## [Exercise description]
Give back the material word for word, every line included.

## [Recorded data]
[5.249516, 8.689666, 16.144953], [3.682264, 8.451431, 18.210225], [1.000239, 5.349332, 11.869137], [6.222455, 7.468719, 14.02179], [3.512599, 4.334385, 11.861555], [1.974837, 4.116615, 14.006541], [7.375834, 10.361525, 11.862151], [5.827952, 10.135206, 14.026921], [3.134667, 7.014618, 11.86067], [1.577731, 6.79647, 14.013923], [5.641868, 6.012336, 11.863155], [4.093323, 5.79191, 14.008628], [1.390218, 2.66514, 11.870015], [-0.159376, 2.45104, 14.018981], [5.254745, 8.68944, 11.852041], [3.708772, 8.463248, 14.017565], [0.964284, 5.395034, 7.667086], [6.2072, 7.455729, 9.74745], [3.484033, 4.276922, 7.664967], [1.954128, 4.119418, 9.736766], [7.404981, 10.354765, 7.647492], [4.487083, 3.102634, 9.743384], [3.198992, 7.01586, 7.666072], [1.593708, 6.803955, 9.738011], [5.61995, 5.989626, 7.643299], [4.100572, 5.772768, 9.742838], [1.390659, 2.688861, 7.650198], [-0.153369, 2.444552, 9.776831], [5.254526, 8.691261, 7.576512], [3.712825, 8.47347, 9.743973]]}}], "run_times": ["r²SCAN lattice constants in the DFT code (2 atoms): 54 s on 16 vCPUs (Intel Xeon).", "r²SCAN equation of state in the DFT code (2 atoms): 19 s on 16 vCPUs (AMD EPYC).", "vibrations with the learned potential PET-OMat (96 atoms): 56 s on 16 vCPUs (AMD EPYC).", "search for sites, and vibrations, with the learned potential PET-OMat, 4 runs (80 to 96 atoms): 91 to 194 s each on 16 vCPUs (AMD EPYC).", "r²SCAN relaxation, 13 runs (80 to 96 atoms): 39 to 809 s each on 16 vCPUs (AMD EPYC, Intel Xeon).", "search for the boundary's structure with the learned potential PET-OMat, 3 runs (80 to 88 atoms): 65 to 67 s each on 16 vCPUs (AMD EPYC)."]}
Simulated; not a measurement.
{"formula": "SeF", "space_group": "P1", "property": "Bader charges", "method": {"name": "r²SCAN+rVV10, with Bader's analysis of the density", "program": "our DFT code", "known_error": "In our tests on over 100 crystals, our DFT code's and VASP's mean charges of an element differed by 0.01 e in the median, and by about 0.3 e at most, in perchlorates, where our DFT code's match a calculation with all the electrons."}, "notes": ["Sites are numbered by element in the order of the structure's list, and are given only where an element's atoms differ by 0.05 e or more.", "A Bader charge is not an oxidation state: in a salt it's usually smaller, and in an alloy it also counts how the atoms share the space.", "Our own script averages the atoms' charges, and gives any maximum of the density on a bond between two like atoms of a non-metal or metalloid to those atoms.", "The remaining notes are on the crystal's structure and ground state.", "The gap of a halide in r²SCAN+rVV10 is typically 25 to 35% too narrow, by our tests."], "structure": {"cell": {"a": 4.844, "b": 5.75, "c": 5.786, "alpha": 74.22, "beta": 86.77, "gamma": 73.21}, "sites": [["Se", "1a", 0, 0, 0], ["Se", "1a", 0.0685, 0.4179, 0.7613], ["Se", "1a", 0.4053, 0.3695, 0.4462], ["Se", "1a", 0.6375, 0.6387, 0.509], ["F", "1a", 0.1156, 0.1047, 0.2473], ["F", "1a", 0.3809, 0.8671, 0.9501], ["F", "1a", 0.6311, 0.2337, 0.015], ["F", "1a", 0.92, 0.9617, 0.7045]], "relaxed_in": "r²SCAN+rVV10", "starting_structure": "a calculated one from the Alexandria database"}, "values": {"mean_charges_e": {"Se": 0.67, "F": -0.67}, "charges_of_unlike_sites_e": {"Se1": 1.92, "Se2": 0.28, "Se3": 0.28, "Se4": 0.18}, "mean_basin_volumes_Å3": {"Se": 22.7, "F": 14.4}}, "ground_state": {"method": "r²SCAN+rVV10", "program": "our DFT code", "energy_above_hull_meV_per_atom": 96, "magnetic_order": "none"}, "notes_on_the_results": {"notes": ["The remaining notes are on the crystal's structure and ground state.", "Another structure of this formula, one from Alexandria in space group P1 too but with its atoms arranged differently, lies 63 meV per atom below the crystal."]}, "run_times": {"this_property": ["Our DFT code, r²SCAN+rVV10 single point with Bader charges (8 atoms, 280 k-points): 22 s on 16 vCPUs (Intel Xeon)."]}}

## [Answer area]
[5.249516, 8.689666, 16.144953], [3.682264, 8.451431, 18.210225], [1.000239, 5.349332, 11.869137], [6.222455, 7.468719, 14.02179], [3.512599, 4.334385, 11.861555], [1.974837, 4.116615, 14.006541], [7.375834, 10.361525, 11.862151], [5.827952, 10.135206, 14.026921], [3.134667, 7.014618, 11.86067], [1.577731, 6.79647, 14.013923], [5.641868, 6.012336, 11.863155], [4.093323, 5.79191, 14.008628], [1.390218, 2.66514, 11.870015], [-0.159376, 2.45104, 14.018981], [5.254745, 8.68944, 11.852041], [3.708772, 8.463248, 14.017565], [0.964284, 5.395034, 7.667086], [6.2072, 7.455729, 9.74745], [3.484033, 4.276922, 7.664967], [1.954128, 4.119418, 9.736766], [7.404981, 10.354765, 7.647492], [4.487083, 3.102634, 9.743384], [3.198992, 7.01586, 7.666072], [1.593708, 6.803955, 9.738011], [5.61995, 5.989626, 7.643299], [4.100572, 5.772768, 9.742838], [1.390659, 2.688861, 7.650198], [-0.153369, 2.444552, 9.776831], [5.254526, 8.691261, 7.576512], [3.712825, 8.47347, 9.743973]]}}], "run_times": ["r²SCAN lattice constants in the DFT code (2 atoms): 54 s on 16 vCPUs (Intel Xeon).", "r²SCAN equation of state in the DFT code (2 atoms): 19 s on 16 vCPUs (AMD EPYC).", "vibrations with the learned potential PET-OMat (96 atoms): 56 s on 16 vCPUs (AMD EPYC).", "search for sites, and vibrations, with the learned potential PET-OMat, 4 runs (80 to 96 atoms): 91 to 194 s each on 16 vCPUs (AMD EPYC).", "r²SCAN relaxation, 13 runs (80 to 96 atoms): 39 to 809 s each on 16 vCPUs (AMD EPYC, Intel Xeon).", "search for the boundary's structure with the learned potential PET-OMat, 3 runs (80 to 88 atoms): 65 to 67 s each on 16 vCPUs (AMD EPYC)."]}
Simulated; not a measurement.
{"formula": "SeF", "space_group": "P1", "property": "Bader charges", "method": {"name": "r²SCAN+rVV10, with Bader's analysis of the density", "program": "our DFT code", "known_error": "In our tests on over 100 crystals, our DFT code's and VASP's mean charges of an element differed by 0.01 e in the median, and by about 0.3 e at most, in perchlorates, where our DFT code's match a calculation with all the electrons."}, "notes": ["Sites are numbered by element in the order of the structure's list, and are given only where an element's atoms differ by 0.05 e or more.", "A Bader charge is not an oxidation state: in a salt it's usually smaller, and in an alloy it also counts how the atoms share the space.", "Our own script averages the atoms' charges, and gives any maximum of the density on a bond between two like atoms of a non-metal or metalloid to those atoms.", "The remaining notes are on the crystal's structure and ground state.", "The gap of a halide in r²SCAN+rVV10 is typically 25 to 35% too narrow, by our tests."], "structure": {"cell": {"a": 4.844, "b": 5.75, "c": 5.786, "alpha": 74.22, "beta": 86.77, "gamma": 73.21}, "sites": [["Se", "1a", 0, 0, 0], ["Se", "1a", 0.0685, 0.4179, 0.7613], ["Se", "1a", 0.4053, 0.3695, 0.4462], ["Se", "1a", 0.6375, 0.6387, 0.509], ["F", "1a", 0.1156, 0.1047, 0.2473], ["F", "1a", 0.3809, 0.8671, 0.9501], ["F", "1a", 0.6311, 0.2337, 0.015], ["F", "1a", 0.92, 0.9617, 0.7045]], "relaxed_in": "r²SCAN+rVV10", "starting_structure": "a calculated one from the Alexandria database"}, "values": {"mean_charges_e": {"Se": 0.67, "F": -0.67}, "charges_of_unlike_sites_e": {"Se1": 1.92, "Se2": 0.28, "Se3": 0.28, "Se4": 0.18}, "mean_basin_volumes_Å3": {"Se": 22.7, "F": 14.4}}, "ground_state": {"method": "r²SCAN+rVV10", "program": "our DFT code", "energy_above_hull_meV_per_atom": 96, "magnetic_order": "none"}, "notes_on_the_results": {"notes": ["The remaining notes are on the crystal's structure and ground state.", "Another structure of this formula, one from Alexandria in space group P1 too but with its atoms arranged differently, lies 63 meV per atom below the crystal."]}, "run_times": {"this_property": ["Our DFT code, r²SCAN+rVV10 single point with Bader charges (8 atoms, 280 k-points): 22 s on 16 vCPUs (Intel Xeon)."]}}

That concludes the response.